When writing any genre fiction, it’s important to follow the rules. Genre readers have expectations, and your job as author is to entertain the reader and meet those expectations.
Begin with the ending. Romance novels end happily with conflicts resolved and mutual love expressed between the two main characters.
Story formula is basic and as follows:
- Heroine is in her early to mid-twenties, either has a career or is working on one, believes in love.
- Hero is older, established in life (career or wealth), lacks depth in interpersonal relationships.
- Both heroine and hero are attractive to reader in some fashion (physically, vulnerable, sexy).
- Secondary characters are as realistic as the primary, but their job is to produce conflict and complications for the love between the two primary characters.
- Secondary characters are critical to plot development.
- Typically, the two main characters have some misconception about each other, thus fostering conflict.

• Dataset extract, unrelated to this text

-11.816], [-4.376, 4.683, -9.914], [-2.124, 9.159, -9.854], [-4.329, 10.658, -9.771], [-2.188, 3.164, -9.751], [0.019, 4.618, -9.626], [2.14, 3.082, -9.565], [-4.318, 6.095, -7.634], [-2.179, 7.69, -7.619], [-4.347, 12.242, -7.614], [-2.166, 1.564, -7.611], [-0.007, 6.196, -7.529], [-6.494, 7.6, -7.521], [-4.336, 4.599, -5.42], [-4.336, 10.731, -5.42], [0.0, 4.599, -5.42], [-2.168, 9.198, -5.42], [-6.504, 9.198, -5.42], [-2.168, 3.066, -5.42], [-2.168, 7.665, -3.252], [-6.504, 7.665, -3.252], [-2.168, 1.533, -3.252], [-4.336, 6.132, -3.252], [-4.336, 12.264, -3.252], [0.0, 6.132, -3.252], [-4.336, 4.599, -1.084], [-4.336, 10.731, -1.084], [0.0, 4.599, -1.084], [-2.168, 9.198, -1.084], [-6.504, 9.198, -1.084], [-2.168, 3.066, -1.084], [-2.168, 7.665, 1.084], [-6.504, 7.665, 1.084], [-2.168, 1.533, 1.084], [-4.336, 6.132, 1.084], [4.336, 6.132, 1.084], [0.0, 6.132, 1.084], [-4.336, 4.599, 3.252], [-4.336, 10.731, 3.252], [0.0, 4.599, 3.252], [-2.168, 9.198, 3.252], [-6.504, 9.198, 3.252], [-2.168, 3.066, 3.252], [-2.168, 7.665, 5.42], [-6.504, 7.665, 5.42], [-2.168, 1.533, 5.42], [-4.336, 6.132, 5.42], [4.336, 6.132, 5.42], [0.0, 6.132, 5.42], [-4.327, 10.671, 7.523], [-2.179, 3.135, 7.527], [-0.0, 4.635, 7.614], [-6.517, 9.18, 7.613], [-4.35, 4.628, 7.617], [-2.152, 9.163, 7.633], [4.303, 6.164, 9.561], [-2.154, 1.569, 9.628], [-0.022, 6.239, 9.756], [-6.496, 7.597, 9.768], [-4.293, 6.098, 9.852], [-2.212, 7.757, 9.915], [-4.642, 10.932, 11.803], [0.081, 4.692, 11.915], [-4.134, 4.359, 11.954], [-1.805, 2.691, 11.988], [-6.54, 8.911, 12.062], [-2.449, 9.351, 12.113], [3.16, 6.924, 13.815], [-4.764, 6.402, 14.093], [-1.945, 7.354, 14.164], [-4.047, 8.968, 14.216], [-7.654, 5.46, 14.247], [0.973, 8.33, 14.239], [-2.656, 4.796, 14.296], [-1.209, 9.927, 14.263], [2.395, 4.436, 14.296], [0.144, 5.83, 14.344], [-0.425, 3.218, 14.37], [-6.82, 7.967, 14.358], [-3.359, 6.878, 16.51], [-6.228, 5.87, 16.501], [-0.46, 7.887, 16.513], [-4.797, 10.983, 16.519], [1.727, 6.385, 16.484], [-1.916, 2.793, 16.561], [0.252, 1.254, 16.495], [-2.635, 9.433, 16.499], [-4.08, 4.328, 16.518], [0.997, 3.817, 16.609], [-5.482, 8.427, 16.558], [-1.208, 5.34, 16.574], [-1.914, 7.379, 18.8], [2.447, 4.333, 18.841], [-4.797, 6.379, 18.792], [0.983, 8.403, 18.815], [-0.472, 3.303, 18.848], [-3.348, 11.491, 18.792], [-1.188, 9.942, 18.811], [3.159, 6.891, 18.792], [-4.057, 8.945, 18.824], [-2.655, 4.819, 18.835], [0.268, 5.854, 18.816], [-6.962, 7.905, 18.828], [-1.193, 5.337, 21.082], [-5.511, 8.417, 21.113], [-4.086, 4.311, 21.114], [1.725, 6.369, 21.09], [0.262, 1.27, 21.117], [-2.635, 9.416, 21.126], [-0.458, 7.892, 21.091], [-4.769, 10.985, 21.105], [-3.372, 6.869, 21.063], [-1.921, 2.783, 21.147], [0.99, 3.812, 21.117], [-6.246, 5.844, 21.102]]}}], "notes_on_the_results": {"notes": ["at electron barriers under 0.20 eV the Fermi level is inside r²SCAN's own conduction band, whose electrons may hold the barrier up", "in 1 of its 3 cells the two crystals have mixed, so the interface isn't abrupt: the barrier there is that of the mixed layer found, and not of the contact's own crystal and face, and the interface energy includes the heat of that reaction, as far as this thin cell and short search let it go", "the search could add or remove atoms at the chemical potentials given, as if from a reservoir, and the interface energy includes what that gained; had the two crystals been their only source, with pure elements left over, the same cells would give 0.63 J/m², or less if those elements reacted in turn", "the calculated gap is 0.2 to 0.4 eV narrower than the measured one"]}, "run_times": ["structure search with the learned potential PET-MAD, 3 runs (101 to 148 atoms): 579 to 782 s each on 16 vCPUs (AMD EPYC).", "r²SCAN relaxation in our DFT code, 3 runs (101 to 148 atoms): 101 to 233 s each on 16 vCPUs (AMD EPYC, Intel Xeon).", "r²SCAN single point in our DFT code (148 atoms): 649 s on 16 vCPUs (AMD EPYC).", "r²SCAN single point in our DFT code (101 atoms): 141 s on 16 vCPUs (AMD EPYC).", "r²SCAN single point in our DFT code (144 atoms): 150 s on 60 vCPUs (AMD EPYC)."]}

- Romantic tension (conflict and attraction) permeates the story but admission of love isn’t done until the end of the book.

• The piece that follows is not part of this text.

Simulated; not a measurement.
{"material": "amorphous Ge₂₅Si₉Se₅₀Te₁₆", "family": "selector and phase-change alloys", "design": {"base": "Se", "second": "Ge", "second_percent": 25, "third": "Si", "third_percent": 9, "fourth": "Te", "fourth_percent": 16}, "nominal_atomic_percent": {"Ge": 25.0, "Se": 50.0, "Si": 9.0, "Te": 16.0}, "method": "One cell of this glass, which learned potentials quenched from the melt and DFT then relaxed. One cell's values scatter about the glass's. The melts were cooled under a load, which was chosen to bring six trial glasses near their measured densities. So fast a quench leaves more disorder than a real glass has, and the composition may really crystallise or unmix. VASP then calculated the cells in r²SCAN+rVV10 at one k-point, without spin. A cell counts as relaxed if no force is over 0.15 eV/Å. A learned potential proposes how the ions follow a strain or a field, and directions in which it slides are pinned. That can leave one cell's modulus a fifth too high. The moduli are Voigt's averages, an upper bound. Neighbours are counted within 0.4 Å of the sum of their covalent radii but not across four-membered rings, and their means are over the atoms. The mean bond length averages each kind of bond's median. The formation energy is from the elements' crystals and molecules, whose runs had their own cutoff and k-meshes, with no correction. The electrons' responses are plain r²SCAN's. The spectrum is of independent electrons on a finer mesh, with the empty bands raised by HSE06's shift. Tauc's line is fitted where α is 100,000 to 400,000 per cm. The index is at 1550 nm, from that spectrum alone. The index leaves out the defects' absorption, below the Tauc gap or under 0.25 eV in r²SCAN. A nearly gapless cell's index can be a fifth from the others'.", "check_against_measurements": {"summary": "Against measurements on chalcogenide films and glasses, this method's mean error, and its root-mean-square error in a change, were: density 3% low and 4% (32 cases, and 1 with no value); Young's modulus 14% low and 20% (32 cases); index 7% high and 11% (18 cases); dielectric constant κ 4% high and 24% (8 cases, and 2 with no value); Tauc gap 22% low and 29% (27 cases). Over amorphous materials of all sorts, they were 1% high and 2% for 50 bond lengths, and 1% high and 13% for 53 coordination numbers. Between like materials the Tauc gap did no better than predicting no change. There were too few cases to judge dielectric constant κ. No formation energy or thermal conductivity was compared.", "properties": {"density": {"bar": "met", "least_change_taken_as_resolved": "10%"}, "Young's modulus": {"bar": "missed, with an error in a change of 20%, against a bar of 13% and 44% for predicting no change", "least_change_taken_as_resolved": "22%"}, "refractive index": {"bar": "missed, with an error in a change of 11%, against a bar of 3.5% and 22% for predicting no change", "least_change_taken_as_resolved": "13%"}, "mean bond length": {"bar": "missed, with an error in a change of 2.7% among films, against a bar of 2% and 22% for predicting no change", "least_change_taken_as_resolved": "4%"}, "mean coordination number": {"bar": "missed, with an error in a change of 13% (15% among films), against a bar of 10% and 69% for predicting no change", "least_change_taken_as_resolved": "17%"}}, "failed": {"Tauc gap, between like materials": "an error in a change of 29%, against a bar of 9% and 24% for predicting no change"}}, "atoms_in_the_cell": {"Ge": 25, "Se": 50, "Si": 9, "Te": 16}, "density_g_per_cm3": 4.446, "youngs_modulus_gpa": 23.494, "mean_coordination": 2.62, "mean_bond_length_angstrom": 2.427, "formation_energy_ev_per_atom": -0.175, "static_dielectric_constant": 12.094, "refractive_index": 2.882, "tauc_gap_ev": 1.085, "bulk_modulus_gpa": 17.05, "shear_modulus_gpa": 9.247, "electronic_dielectric_constant": 7.917, "hse06_gap_between_levels_at_gamma_ev": 1.171, "failures": [], "structure_from_the_learned_potential": {"cubic_cell_side_angstrom": 14.408, "positions_angstrom": {"Ge": [[13.27, 0.344, 4.185], [12.98, 3.576, 13.345], [10.906, 12.819, 7.818], [8.77, 13.139, 0.795], [4.049, 13.816, 4.844], [2.25, 11.119, 9.682], [2.63, 6.078, 2.881], [0.672, 1.286, 7.153], [4.868, 10.304, 13.038], [10.753, 10.494, 6.49], [3.084, 0.254, 9.181], [0.367, 4.223, 8.932], [5.386, 5.18, 7.99], [10.505, 2.965, 9.936], [0.754, 2.604, 1.662], [7.696, 13.683, 6.948], [3.191, 8.757, 10.092], [2.536, 9.673, 1.515], [10.782, 5.344, 7.261], [10.717, 1.692, 6.453], [11.435, 7.703, 4.337], [7.391, 4.004, 4.309], [9.13, 7.113, 7.792], [8.969, 8.17, 4.414], [11.466, 11.344, 12.64]], "Se": [[6.799, 10.166, 14.372], [11.751, 1.274, 8.517], [3.734, 12.477, 8.461], [9.233, 3.535, 6.752], [0.761, 0.708, 9.435], [0.261, 10.568, 8.512], [5.876, 4.819, 2.115], [10.461, 8.948, 8.332], [12.223, 5.717, 5.41], [2.769, 3.891, 1.969], [10.254, 0.42, 1.419], [11.811, 7.497, 1.965], [6.591, 13.126, 1.661], [6.611, 1.754, 0.065], [7.591, 7.023, 5.982], [12.993, 12.848, 14.011], [3.729, 4.027, 9.435], [12.62, 12.647, 3.368], [6.147, 9.625, 8.348], [8.729, 13.213, 12.794], [13.122, 9.538, 11.931], [7.922, 6.623, 9.843], [7.228, 3.327, 11.049], [12.989, 3.423, 1.373], [8.067, 5.428, 13.909], [0.826, 3.206, 12.544], [8.88, 10.469, 4.941], [10.059, 11.23, 1.335], [4.466, 4.472, 13.058], [12.061, 12.625, 10.462], [11.803, 2.19, 4.396], [4.074, 0.73, 2.816], [12.574, 5.881, 12.989], [12.582, 9.583, 5.168], [0.96, 1.221, 3.575], [9.711, 14.036, 5.654], [0.51, 6.653, 3.712], [13.968, 13.807, 6.256], [2.745, 10.859, 13.859], [8.67, 9.825, 11.254], [9.435, 4.682, 2.99], [0.203, 9.902, 1.853], [5.049, 8.192, 11.655], [1.212, 12.293, 11.445], [7.569, 1.54, 3.932], [0.035, 3.441, 6.602], [4.25, 6.644, 4.532], [8.567, 12.489, 8.782], [7.887, 8.045, 2.291], [5.545, 11.946, 11.513]], "Si": [[6.304, 4.025, 14.39], [11.603, 12.96, 1.336], [7.501, 11.331, 12.497], [13.764, 11.16, 10.56], [7.975, 5.812, 1.763], [14.074, 7.67, 1.837], [4.942, 3.223, 11.179], [6.292, 0.917, 2.216], [6.984, 8.682, 10.185]], "Te": [[0.448, 6.579, 14.071], [6.137, 12.316, 5.395], [6.631, 1.456, 7.836], [4.178, 0.84, 11.477], [3.407, 7.38, 0.774], [1.084, 6.718, 7.968], [3.996, 4.401, 5.782], [1.457, 1.237, 14.0], [1.186, 7.256, 10.708], [4.055, 7.83, 7.805], [2.106, 12.062, 4.647], [7.909, 0.954, 10.24], [3.906, 10.238, 3.63], [11.271, 1.956, 12.32], [3.373, 1.289, 6.708], [12.179, 5.199, 9.445]]}}, "structure_relaxed_by_dft": {"cubic_cell_side_angstrom": 14.438, "positions_angstrom": {"Ge": [[13.266, 0.35, 4.173], [13.054, 3.576, 13.336], [11.0, 12.858, 7.871], [8.767, 13.166, 0.808], [4.075, 13.861, 4.909], [2.223, 11.154, 9.784], [2.68, 6.071, 2.911], [0.639, 1.315, 7.118], [4.953, 10.364, 13.039], [10.774, 10.571, 6.428], [2.963, 0.212, 9.233], [0.393, 4.276, 8.853], [5.364, 5.288, 7.983], [10.438, 3.04, 9.956], [0.73, 2.644, 1.692], [7.753, 13.73, 6.988], [3.187, 8.803, 10.152], [2.595, 9.703, 1.486], [10.783, 5.409, 7.224], [10.732, 1.717, 6.447], [11.453, 7.733, 4.316], [7.456, 4.001, 4.389], [9.13, 7.183, 7.766], [8.993, 8.19, 4.364], [11.468, 11.197, 12.729]], "Se": [[6.872, 10.217, 14.386], [11.723, 1.34, 8.544], [3.706, 12.488, 8.532], [9.223, 3.567, 6.71], [0.637, 0.678, 9.4], [0.237, 10.607, 8.579], [5.925, 4.786, 2.137], [10.33, 9.091, 8.327], [12.253, 5.746, 5.396], [2.774, 3.879, 2.012], [10.26, 0.403, 1.467], [11.884, 7.561, 1.94], [6.593, 13.129, 1.685], [6.561, 1.689, 0.071], [7.591, 7.045, 5.941], [12.976, 12.775, 14.054], [3.752, 4.053, 9.443], [12.67, 12.674, 3.35], [6.134, 9.702, 8.379], [8.861, 13.231, 12.822], [13.25, 9.543, 12.015], [7.935, 6.648, 9.819], [7.197, 3.244, 11.119], [13.001, 3.446, 1.331], [8.157, 5.307, 13.969], [0.863, 3.161, 12.558], [8.896, 10.493, 4.879], [10.026, 11.246, 1.373], [4.502, 4.489, 13.108], [11.947, 12.536, 10.53], [11.804, 2.202, 4.368], [4.076, 0.661, 2.823], [12.707, 5.893, 12.948], [12.619, 9.553, 5.231], [0.926, 1.206, 3.562], [9.743, 14.07, 5.672], [0.533, 6.637, 3.71], [13.972, 13.843, 6.239], [2.8, 10.845, 13.81], [8.71, 9.794, 11.295], [9.507, 4.734, 3.075], [0.263, 9.928, 1.865], [5.085, 8.234, 11.689], [1.155, 12.402, 11.478], [7.608, 1.524, 3.919], [14.395, 3.469, 6.547], [4.3, 6.606, 4.575], [8.625, 12.558, 8.834], [7.944, 8.02, 2.222], [5.634, 12.018, 11.52]], "Si": [[6.33, 3.975, 0.002], [11.601, 12.954, 1.346], [7.594, 11.379, 12.499], [13.749, 11.194, 10.618], [8.031, 5.771, 1.775], [14.155, 7.693, 1.829], [4.91, 3.226, 11.221], [6.291, 0.893, 2.239], [7.002, 8.725, 10.188]], "Te": [[0.52, 6.584, 14.078], [6.14, 12.348, 5.5], [6.654, 1.457, 7.848], [4.087, 0.85, 11.496], [3.462, 7.383, 0.801], [1.034, 6.811, 7.948], [3.988, 4.371, 5.825], [1.489, 1.253, 14.098], [1.21, 7.229, 10.704], [4.016, 7.994, 7.805], [2.168, 12.058, 4.722], [7.862, 0.868, 10.321], [3.97, 10.31, 3.58], [11.27, 2.018, 12.331], [3.36, 1.301, 6.809], [12.202, 5.198, 9.406]]}}, "run_times": ["melt and quench on a learned NEP in LAMMPS, and an anneal on PET-MAD-S 1.6, 6 runs (100 atoms): 767 to 1,126 s each on 4 vCPUs (AMD EPYC, Intel Xeon).", "r²SCAN+rVV10 relaxation in VASP, 6 runs (100 atoms): 243 to 1,997 s each on 16 vCPUs (AMD EPYC, Intel Xeon).", "r²SCAN response to a field in VASP, 4 runs (100 atoms): 1,184 to 3,206 s each on 16 vCPUs (AMD EPYC, Intel Xeon).", "r²SCAN+rVV10 force constants in VASP, 4 runs (100 atoms): 632 to 848 s each on 16 vCPUs (AMD EPYC, Intel Xeon).", "r²SCAN+rVV10 elastic constants in VASP, 6 runs (100 atoms): 619 to 1,487 s each on 16 vCPUs (AMD EPYC, Intel Xeon).", "HSE06 levels in VASP, 4 runs (100 atoms): 158 to 228 s each on 16 vCPUs (AMD EPYC).", "r²SCAN optical spectrum in VASP, 4 runs (100 atoms): 408 to 918 s each on 16 vCPUs (AMD EPYC, Intel Xeon)."]}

- The first few pages lay the groundwork for the story.
- Any flashback material comes toward the beginning, but after the reader meets the heroine.
- Reader’s interest must be caught right away and sustained by developing each point in the story and everything in the story having a point.
- Action must be sequential.
Follow the formula, and you’ve written the basic romance. There are variations within the genre, of course. For example, the heroine could be older, more mature. There could be physical characteristics not considered attractive, but endearing, in one of the primary characters. There could be a spiritual element.
And if you’re looking to publish your romance novel with a publisher, look for an agent or at least get the publisher’s guidelines and follow them, along with the basics.